There could be formats where there are offset tables like this, where in principle things could be out of order, or overlapping/aliased, but they simply never are, and allowing them to be is effectively a bad idea as it allows people to do very obscure things - information hiding, polyglot files, etc. PDF is heavily criticized for this. It may be an unstated principle that such formats do not do this sort of out-of-order or aliasing stuff.
All that said, practically speaking, people have data with offset tables, and out-of-order might be a possibility that needs to be allowed at least on parsing. So what to do in DFDL?
In this case, DFDL can describe the table of offsets, and a big blob of data.

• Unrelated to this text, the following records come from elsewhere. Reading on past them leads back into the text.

Estimates for ideal, clean interfaces

Formula, Functional, Remark, Result
Fm-3m PbF2(110) on F-43m AlSb(110), ML-predicted r2SCAN+rVV10, -, interface separation energy 1.17 J/m^2
TiAl (101) [P4/mmm] on top of Cu₂ZnGeSe₄ (103) [I-42m], ML-predicted r2SCAN+rVV10, this method failed a lab check: work of separation, interface separation energy 2.16 J/m^2
Pb (110) [Fm-3m] on top of MnF₂ (110) [P4₂/mnm], ML-predicted r2SCAN+rVV10, this method failed a lab check: work of separation, interface separation energy 0.5 J/m^2
ZrIr₃ (100) [Pm-3m] on top of Na₂S (111) [Fm-3m], ML-predicted r2SCAN+rVV10, this method failed a lab check: work of separation, interface separation energy 0.79 J/m^2
P-3m1 Ta2C(01-11) on P4/mbm V3B2(100), ML-predicted r2SCAN+rVV10, -, interface separation energy 5.41 J/m^2
Pm-3m TlCl(110) on Pnnm RuSb2(010), ML-predicted r2SCAN+rVV10, -, interface separation energy 0.58 J/m^2
MgSe (100) [Fm-3m] on top of InP (100) [F-43m], ML-predicted r2SCAN+rVV10, -, interface separation energy 0.51 J/m^2
Ti₃O (10-10) [P-31c] on top of WSi₂ (110) [I4/mmm], ML-predicted r2SCAN+rVV10, -, interface separation energy 3.7 J/m^2
ZnO₂H₂ (001) [P2₁2₁2₁] on top of BaNiO₃ (11-20) [P6₃/mmc], ML-predicted r2SCAN+rVV10, -, interface separation energy 1.1 J/m^2
Fm-3m PaAs(100) on P-62m SrAs(10-10), ML-predicted r2SCAN+rVV10, this method failed a lab check: work of separation, interface separation energy 1.23 J/m^2
Pt (110) [Fm-3m] on top of HoTe (100) [Fm-3m], ML-predicted r2SCAN+rVV10, -, interface separation energy 3.22 J/m^2
Pt (110) [Fm-3m] on top of Ag (110) [Fm-3m], ML-predicted r2SCAN+rVV10, -, interface separation energy 3.81 J/m^2
Ir₃Si (110) [I4/mcm] on top of Sr₃BiN (110) [Pm-3m], ML-predicted r2SCAN+rVV10, this method failed a lab check: work of separation, interface separation energy 2.55 J/m^2
I-43d Th3P4(110) on R3m GeTe(11-20), ML-predicted r2SCAN+rVV10, -, interface separation energy 1.04 J/m^2
R-3m Bi(0001) on Pm-3m NbIr3(100), ML-predicted r2SCAN+rVV10, -, interface separation energy 2.77 J/m^2
La(111) on C-ended W2C(110) (ζ-Fe2N structure), ML-predicted r2SCAN+rVV10, "this method has passed no lab check, and failed one on pairs that react", work of interfacial separation per unit area 3.42 J/m^2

Beyond that something else (e.g., XSLT, or a program) must take over for expressing the sort and extraction of chunks out of the larger blob.
If you think about this, if you want deterministic unparsing behavior, that is what has to be presented to the DFDL unparser anyway, since presenting the resolved content blob means the application has dealt with the order to which the various chunks (which may overlap) have been written.
5)How can I get strings in the data to become element names?
Answer)If the data contains tags/strings, and you want those strings to become element names in XML, then you must do pass 1 to extract the tag information, use them as element names when you create a DFDL schema dynamically, and then parse the data again with this new specialized DFDL schema.
Or you can parse the data with a generic schema where your tag names will be in element values someplace, and do a transformation outside of DFDL to convert them to element names.
Consider the common “comma separated values” or CSV formats. If you have
Name, Address, Phone
Mike, 8840 Standford Blvd\, Columbia MD, 888-888-8888
and you want
<columnNames>
<name>Name</name>
<name>Address</name>
<name>Phone</name>
</columnNames>
<row>
<col>Mike</col>
<col>8840 Standford Blvd, Columbia MD</col>
<col>888-888-8888</col>
</row>
That’s what you would get from a generic CSV DFDL schema. If you want this:
<row>
<Name>Mike</Name>
<Address>8840 Stanford Blvd, Columbia MD</Address>
<Phone>888-888-8888</Phone>
</row>
That’s a specific-to-exactly-these-column-names CSV DFDL schema that is required. If you have lots of files with this exact structure you would create this DFDL schema once.
If you have no idea what CSV is coming at you, but want this sort of XML elements anyway, then you have to generate a DFDL schema on the fly from the data (parse just the headers with a generic DFDL schema first - then use that to create the DFDL schema.
Or you parse using the generic schema, then use XSLT or something to convert the result of the generic parse.
Keep in mind that this problem has little to do with DFDL. Given an XML document like the generic one above, but you didn’t want that XML, you wanted the specific style XML. Well you have the same problem. You need to grab the column names first, then transform the data using them as the element names.